The tracks are mainly divided up by the artists involved, rather than by the order in which they occur during the film – which actually works well, because the mood and tone of the music shifts noticeably with each new band, sticking around just long enough to leave a strong impression and less jarring than, say, juxtaposing an ambient mood piece against a full metal hinder-grinder. The only exception to the pattern is Ministry, whose tunes are scattered across the album at key points.

 

The Ministry tracks include two cuts from Cover Up, the band's only all-covers album: a gritty, raunchy cover of “Bang A Gong” that manages to out-sleaze the T. Rex original, and a big, boisterous rendition of Golden Earring's “Radar Love” that played well against the movie's road scenes (in which a truly awesome classic Chevy gets some screen time). Unfortunately their chilling and surreal take on the old Louis Armstrong standard “What a Wonderful World” which accompanied the film's closing credits (and another great nude scene from our four co-stars) is missing from this collection, which is a damn shame... that one is seriously creepy.

 

But at least we get two more excellent Ministry tracks on top of that: instrumental “Khyber Pass” from the recent remix album Rio Grande Dub – a track that ranks among the band's moodiest, most cinematic work – and the never before released “Cuz U R Next,” which is not only an excellent song but also marks the last recorded work of the supremely gifted Paul Raven, who lent his distinctive heavy stamp to bands like Prong and Killing Joke before his untimely death last year.

 

Also on the heavy side, we get two beefy tracks from Prong's 2007 release Power of the Damager (including the badass “Can't Stop the Bleeding”), the brain-searing math-metal of Meshuggah's “Combustion” (from recent album ObZen), old-school thrash from Hemlock, and the ground-shaking death metal of Threat Signal.
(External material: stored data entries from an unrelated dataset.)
W 9.798 8.267 22.392
Si 12.005 7.001 22.517
Si 2.984 1.752 22.559
Si 8.382 4.157 0.607
W 8.419 1.562 0.738
Si 1.633 2.887 0.745
Si 6.186 2.879 0.667
W 6.144 5.471 0.737
Si 8.405 6.768 0.741
Si 1.648 0.238 0.816
Si 6.176 0.261 0.751
W 3.93 1.566 0.808
Si 3.904 4.165 0.756
W 10.644 5.477 0.813
Si 3.892 6.799 0.79
Si 2.807 0.909 3.024
Si 7.32 0.915 2.997
Si 5.041 2.209 3.033
Si 9.536 2.207 3.005
W 2.773 3.511 3.037
W 7.288 3.517 3.016
Si 5.038 4.828 2.992
Si 9.536 4.824 3.018
Si 7.26 6.119 2.997
Si 11.761 6.12 3.022
W 5 7.441 3.042
W 9.515 7.446 3.037
Si 1.661 0.241 5.291
Si 6.175 0.237 5.28
W 3.915 1.556 5.296
W 8.425 1.565 5.303
Si 1.655 2.86 5.293
Si 6.182 2.869 5.279
Si 3.882 4.158 5.285
Si 8.406 4.163 5.279
W 6.154 5.466 5.287
W 10.66 5.468 5.305
Si 3.883 6.787 5.292
Si 8.407 6.792 5.274
Si 5.017 2.175 7.528
Si 5.004 4.827 7.513
Si 7.286 6.149 7.503
W 9.517 7.427 7.541
W 4.995 7.454 7.539
Si 2.795 0.893 7.599
Si 7.304 0.876 7.556
Si 9.557 2.204 7.582
W 2.765 3.501 7.582
W 7.273 3.475 7.639
Si 9.545 4.814 7.611
Si 11.772 6.116 7.587
W 6.114 5.487 9.624
W 3.977 1.524 9.822
W 8.428 1.514 9.797
Si 3.865 4.226 9.8
Si 3.908 6.821 9.813
Si 8.366 6.821 9.818
Si 10.654 8.018 9.834
Si 6.131 8.061 9.845
S 6.201 2.896 9.866
Si 8.366 4.335 9.863
W 10.641 5.493 9.886
Si 1.714 2.755 9.961
Si 5.256 5.052 11.8
W 9.358 3.522 11.989
W 3.066 3.625 12.101
Si 8.205 1.171 12.168
Si 4.358 0.889 12.261
Si 10.453 6.119 12.264
N 10.274 7.789 12.984
N 4.497 2.45 13.228
N 7.656 2.544 13.184
N 9.129 5.26 13.178
N 11.847 5.409 13.244
N 1.56 2.594 13.309
N 5.985 5.256 13.317
N 7.582 7.939 13.285
N 4.386 7.953 13.298
Ti 7.547 4.33 14.233
Ti 6.036 7.078 14.266
Ti 2.948 1.792 14.448
Ti 6.027 1.808 14.44
Ti 4.449 4.34 14.37
Ti 9.123 1.792 14.546
Ti 10.554 4.352 14.511
Ti 8.94 6.957 14.487
Ti 12.066 6.97 14.465
N 4.54 0.879 15.643
N 7.52 0.89 15.622
N 6.021 3.503 15.571
N 8.995 3.541 15.64
N 4.478 6.133 15.585
N 7.471 6.109 15.572
N 1.544 0.849 15.658
N 3.039 3.514 15.676
N 10.507 6.139 15.669
Ti 7.518 2.63 16.837
Ti 8.975 5.25 16.82
Ti 6.016 5.251 16.764
Ti 1.537 2.628 16.875
Ti 4.508 2.623 16.864
Ti 2.967 5.249 16.871
Ti 4.457 7.885 16.864
Ti 7.487 7.876 16.853
Ti 10.519 7.868 16.878
N 5.989 6.972 18.035
N 3.024 1.76 18.106
N 6.025 1.768 18.069
N 9.028 1.764 18.064
N 4.509 4.372 18.058
N 7.483 4.381 18.05
N 10.514 4.378 18.068
N 8.988 6.984 18.056
N 12.007 6.989 18.099

A periodic cell (N36SSi51Ti27W26), relaxed in r2SCAN with the first 30 atoms held:
141
Lattice="9.0291 0 0 4.4596 7.8509 0 0.211 0.8546 23.8092" pbc="T T T"
Ti 1.488 0.871 19.346
Ti 7.527 0.857 19.289
Ti 6.018 3.502 19.304
Ti 9.008 3.496 19.255
Ti 4.458 6.132 19.273
Ti 7.488 6.1 19.286
Ti 10.525 6.139 19.298
Ti 4.536 0.872 19.383
Ti 3.003 3.52 19.427
N 1.38 2.684 20.333
N 7.472 7.735 20.333
N 4.603 2.68 20.39
N 3.004 5.223 20.354
N 8.992 5.24 20.44
N 4.514 7.879 20.362
N 10.48 7.886 20.368
N 7.53 2.649 20.507
N 6.009 5.255 20.503
W 7.517 4.397 21.996
Si 5.136 3.008 22.128
Si 9.947 2.996 22.067
Si 9.708 5.662 22.109
Si 7.502 7.181 22.072
Si 7.518 1.8 22.158
Si 5.261 5.669 22.156
W 2.986 4.462 22.406
W 5.163 8.274 22.364
W 9.798 8.267 22.392
Si 12.005 7.001 22.517
Si 2.984 1.752 22.559
Si 8.379 4.159 0.606
W 8.416 1.564 0.736
Si 6.183 2.88 0.669
Si 10.659 2.889 0.744
W 6.141 5.473 0.736
Si 8.402 6.769 0.738
Si 1.646 0.241 0.816
Si 6.172 0.262 0.751
W 3.926 1.567 0.809
Si 3.9 4.166 0.754
W 10.641 5.478 0.812
Si 3.889 6.802 0.789
Si 2.803 0.911 3.028
Si 7.315 0.917 2.994
Si 5.034 2.212 3.03
Si 9.53 2.209 3.004
W 2.767 3.513 3.04
W 7.282 3.519 3.011
Si 5.03 4.831 2.988
Si 9.529 4.826 3.016
Si 7.254 6.121 2.999
Si 11.757 6.122 3.02
W 4.995 7.444 3.035
W 9.51 7.449 3.038
Si 1.653 0.244 5.286
Si 6.171 0.243 5.269
W 3.917 1.551 5.31
W 8.42 1.557 5.293
Si 1.65 2.866 5.291
Si 6.165 2.87 5.276
Si 3.875 4.161 5.288
Si 8.394 4.162 5.283
W 6.134 5.475 5.272
W 10.649 5.483 5.304
Si 3.873 6.789 5.291
Si 8.407 6.798 5.276
Si 5.007 4.823 7.54
Si 7.248 6.137 7.451
W 4.976 7.459 7.529
Si 2.774 0.901 7.586
Si 7.287 0.893 7.558
Si 5.023 2.196 7.589
Si 9.554 2.207 7.569
W 2.762 3.508 7.587
W 7.288 3.497 7.552
Si 9.54 4.804 7.589
Si 11.762 6.117 7.586
W 9.477 7.408 7.614
W 6.139 5.513 9.628
W 3.947 1.482 9.831
W 8.428 1.533 9.788
Si 6.159 2.856 9.843
Si 3.926 4.186 9.826
Si 8.313 4.15 9.815
Si 3.901 6.799 9.802
S 8.407 6.789 9.848
Si 1.717 2.776 9.937
W 10.625 5.501 9.876
Si 6.052 8.081 9.882
Si 10.71 8.11 9.853
Si 5.351 4.934 11.773
W 9.368 3.555 11.977
W 3.039 3.626 12.102
Si 8.221 1.199 12.16
Si 4.36 0.905 12.284
Si 10.486 6.121 12.272
N 10.279 7.794 12.983
N 4.49 2.454 13.239
N 7.662 2.557 13.191
N 9.145 5.267 13.175
N 11.879 5.408 13.227
N 1.552 2.592 13.314
N 5.994 5.239 13.316
N 7.584 7.939 13.291
N 4.388 7.97 13.295
Ti 7.553 4.33 14.248
Ti 6.035 7.075 14.251
Ti 4.452 4.341 14.376
Ti 2.948 1.788 14.461
Ti 6.039 1.81 14.451
Ti 10.564 4.353 14.511
Ti 8.945 6.959 14.485
Ti 12.074 6.976 14.46
Ti 9.129 1.793 14.552
N 4.541 0.878 15.646
N 7.524 0.891 15.623
N 6.024 3.504 15.575
N 9 3.543 15.646
N 4.484 6.135 15.582
N 7.476 6.11 15.574
N 1.546 0.847 15.658
N 3.042 3.514 15.677
N 10.513 6.141 15.666
Ti 7.519 2.631 16.84
Ti 8.983 5.249 16.82
Ti 6.019 5.251 16.762
Ti 1.539 2.632 16.875
Ti 4.511 2.625 16.866
Ti 2.971 5.251 16.871
Ti 4.462 7.885 16.862
Ti 7.487 7.875 16.854
Ti 10.521 7.867 16.876
N 5.99 6.972 18.036
N 3.026 1.76 18.107
N 6.027 1.768 18.07
N 9.03 1.763 18.065
N 4.512 4.373 18.059
N 7.486 4.382 18.05
N 10.518 4.38 18.068
N 8.99 6.984 18.057
N 12.008 6.989 18.1

A periodic cell (N36SSi51Ti27W26), relaxed in r2SCAN with the first 30 atoms held:
141
Lattice="9.0291 0 0 4.4596 7.8509 0 0.211 0.8546 23.8092" pbc="T T T"
Ti 1.488 0.871 19.346
Ti 7.527 0.857 19.289
Ti 6.018 3.502 19.304
Ti 9.008 3.496 19.255
Ti 4.458 6.132 19.273
Ti 7.488 6.1 19.286
Ti 10.525 6.139 19.298
Ti 4.536 0.872 19.383
Ti 3.003 3.52 19.427
N 1.38 2.684 20.333
N 7.472 7.735 20.333
N 4.603 2.68 20.39
N 3.004 5.223 20.354
N 8.992 5.24 20.44
N 4.514 7.879 20.362
N 10.48 7.886 20.368
N 7.53 2.649 20.507
N 6.009 5.255 20.503
W 7.517 4.397 21.996
Si 5.136 3.008 22.128
Si 9.947 2.996 22.067
Si 9.708 5.662 22.109
Si 7.502 7.181 22.072
Si 7.518 1.8 22.158
Si 5.261 5.669 22.156
W 2.986 4.462 22.406
W 5.163 8.274 22.364
W 9.798 8.267 22.392
Si 12.005 7.001 22.517
Si 2.984 1.752 22.559
Si 8.378 4.162 0.606
W 8.415 1.567 0.738
Si 6.183 2.884 0.673
Si 10.658 2.892 0.746
W 6.14 5.476 0.738
Si 8.401 6.773 0.742
Si 1.645 0.244 0.818
Si 6.172 0.266 0.752
W 3.926 1.571 0.809
Si 3.9 4.17 0.757
W 10.641 5.482 0.814
Si 3.888 6.805 0.789
Si 2.803 0.92 3.03
Si 7.315 0.923 2.998
Si 5.034 2.218 3.034
Si 9.529 2.217 3.006
W 2.767 3.519 3.037
W 7.28 3.525 3.02
Si 5.031 4.838 2.994
Si 9.526 4.831 3.016
Si 7.255 6.127 2.999
Si 11.755 6.13 3.026
W 4.995 7.45 3.041
W 9.508 7.457 3.038
Si 1.66 0.256 5.282
Si 6.165 0.251 5.281
W 3.908 1.572 5.311
W 8.427 1.56 5.304
Si 1.644 2.877 5.296
Si 6.17 2.88 5.283
Si 3.872 4.172 5.284
Si 8.393 4.171 5.294
W 6.137 5.494 5.288
W 10.648 5.48 5.291
Si 3.878 6.804 5.297
Si 8.4 6.803 5.277
Si 5.006 4.818 7.513
Si 11.736 6.126 7.527
Si 7.276 6.163 7.507
W 9.507 7.443 7.54
Si 2.784 0.909 7.601
Si 7.275 0.915 7.555
Si 5.03 2.21 7.592
Si 9.546 2.22 7.587
W 2.748 3.525 7.583
W 7.289 3.515 7.584
Si 9.528 4.831 7.622
W 4.947 7.458 7.593
W 6.087 5.524 9.623
W 3.948 1.529 9.838
W 8.431 1.484 9.793
Si 3.933 4.097 9.807
S 3.928 6.825 9.807
Si 8.379 6.798 9.815
Si 10.592 8.11 9.847
Si 1.695 2.785 9.944
Si 6.195 2.859 9.872
Si 8.309 4.299 9.863
W 10.641 5.518 9.872
Si 6.195 8.088 9.9
Si 5.4 4.811 11.778
W 9.369 3.532 11.965
W 3.044 3.622 12.119
Si 8.195 1.196 12.17
Si 4.349 0.884 12.269
Si 10.454 6.126 12.254
N 10.27 7.79 12.988
N 4.487 2.433 13.244
N 7.651 2.556 13.193
N 9.14 5.257 13.17
N 11.873 5.403 13.213
N 1.563 2.589 13.311
N 6.011 5.217 13.313
N 7.579 7.929 13.29
N 4.384 7.966 13.292
Ti 7.558 4.323 14.245
Ti 6.028 7.067 14.241
Ti 4.453 4.337 14.364
Ti 12.069 6.964 14.447
Ti 2.953 1.778 14.463
Ti 6.03 1.798 14.454
Ti 9.14 1.797 14.535
Ti 10.563 4.349 14.505
Ti 8.944 6.955 14.491
N 4.54 0.872 15.648
N 7.525 0.885 15.621
N 6.024 3.497 15.576
N 9.002 3.535 15.644
N 4.484 6.129 15.574
N 7.475 6.104 15.572
N 1.543 0.84 15.655
N 3.044 3.511 15.676
N 10.514 6.136 15.664
Ti 7.523 2.625 16.839
Ti 6.019 5.245 16.761
Ti 8.987 5.243 16.819
Ti 1.537 2.626 16.877
Ti 4.511 2.619 16.866
Ti 2.973 5.25 16.867
Ti 4.46 7.88 16.86
Ti 7.487 7.869 16.854
Ti 10.518 7.86 16.879
N 7.486 4.379 18.049
N 5.989 6.969 18.034
N 3.026 1.757 18.106
N 6.028 1.766 18.069
N 9.031 1.761 18.064
N 4.511 4.37 18.058
N 10.519 4.376 18.067
N 8.989 6.981 18.057
N 12.009 6.987 18.098

A periodic cell (N36SSi51Ti27W26), relaxed in r2SCAN with the first 30 atoms held:
141
Lattice="9.0291 0 0 4.4596 7.8509 0 0.211 0.8546 23.8092" pbc="T T T"
Ti 1.488 0.871 19.346
Ti 7.527 0.857 19.289
Ti 6.018 3.502 19.304
Ti 9.008 3.496 19.255
Ti 4.458 6.132 19.273
Ti 7.488 6.1 19.286
Ti 10.525 6.139 19.298
Ti 4.536 0.872 19.383
Ti 3.003 3.52 19.427
N 1.38 2.684 20.333
N 7.472 7.735 20.333
N 4.603 2.68 20.39
N 3.004 5.223 20.354
N 8.992 5.24 20.44
N 4.514 7.879 20.362
N 10.48 7.886 20.368
N 7.53 2.649 20.507
N 6.009 5.255 20.503
W 7.517 4.397 21.996
Si 5.136 3.008 22.128
Si 9.947 2.996 22.067
Si 9.708 5.662 22.109
Si 7.502 7.181 22.072
Si 7.518 1.8 22.158
Si 5.261 5.669 22.156
W 2.986 4.462 22.406
W 5.163 8.274 22.364
W 9.798 8.267 22.392
Si 12.005 7.001 22.517
Si 2.984 1.752 22.559
Si 8.376 4.17 0.61
W 8.413 1.576 0.735
Si 6.179 2.892 0.675
Si 10.655 2.9 0.748
W 6.138 5.485 0.737
Si 8.398 6.78 0.745
Si 1.642 0.253 0.82
Si 6.169 0.273 0.753
W 3.923 1.579 0.808
Si 3.897 4.177 0.759
W 10.638 5.489 0.813
Si 3.884 6.813 0.792
Si 2.796 0.932 3.034
Si 7.308 0.936 3
Si 5.029 2.232 3.037
Si 9.524 2.231 3.01
W 2.761 3.533 3.036
W 7.275 3.539 3.013
Si 9.522 4.846 3.024
Si 5.025 4.852 2.999
Si 7.249 6.142 3.005
Si 11.75 6.143 3.028
W 4.989 7.463 3.039
W 9.503 7.469 3.037
Si 1.647 0.276 5.296
Si 6.158 0.27 5.287
W 3.901 1.592 5.305
W 8.411 1.588 5.291
Si 1.638 2.895 5.297
Si 6.16 2.9 5.284
Si 3.868 4.192 5.295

On the more meditative end of the spectrum (and to accompany the movie's new-agey lesbian make-out scenes) fall the trance-rock rhythms of Ascension of the Watchers (which features John Bechdel from Prong, Fear Factory and many other acts) and Laika & The Cosmonauts. Bridging the harder and softer styles is the electro-metal of False Icons (Bechdel's newest project) and two porno-riffic cuts from Revolting Cocks, including new track “HookerBot3000” from upcoming album Sex-O Olympic-O.

 

With the exception of “Cuz U R Next,” all of the tracks here can be found on other releases, but fortunately this CD doesn't come across as just another one of those “music inspired by the motion picture” whore-jobs that the big studios love to foist on the public. These songs really did add a lot of eccentric character and richness to what is essentially a quirky low-rent exploitation flick, making it a lot more memorable than it might have been otherwise (okay, the boobies helped a lot). Detached from the film, you can feel the raw energy emanating from these tracks, and you may find yourself seeking out more – I particularly grooved to the sounds of False Icons (who just released their first album God Complex last month), and “Khyber Pass” got me interested in picking up Rio Grande Dub.

 

We may never see or hear the likes of Ministry again, and Al's probably passing on the RevCo baton as well, since he's officially sworn off touring to devote his time to the label and his studio-based projects... but listening to this CD made me believe there could still be interesting times ahead in the post-Ministry era, and I especially hope that includes more movies.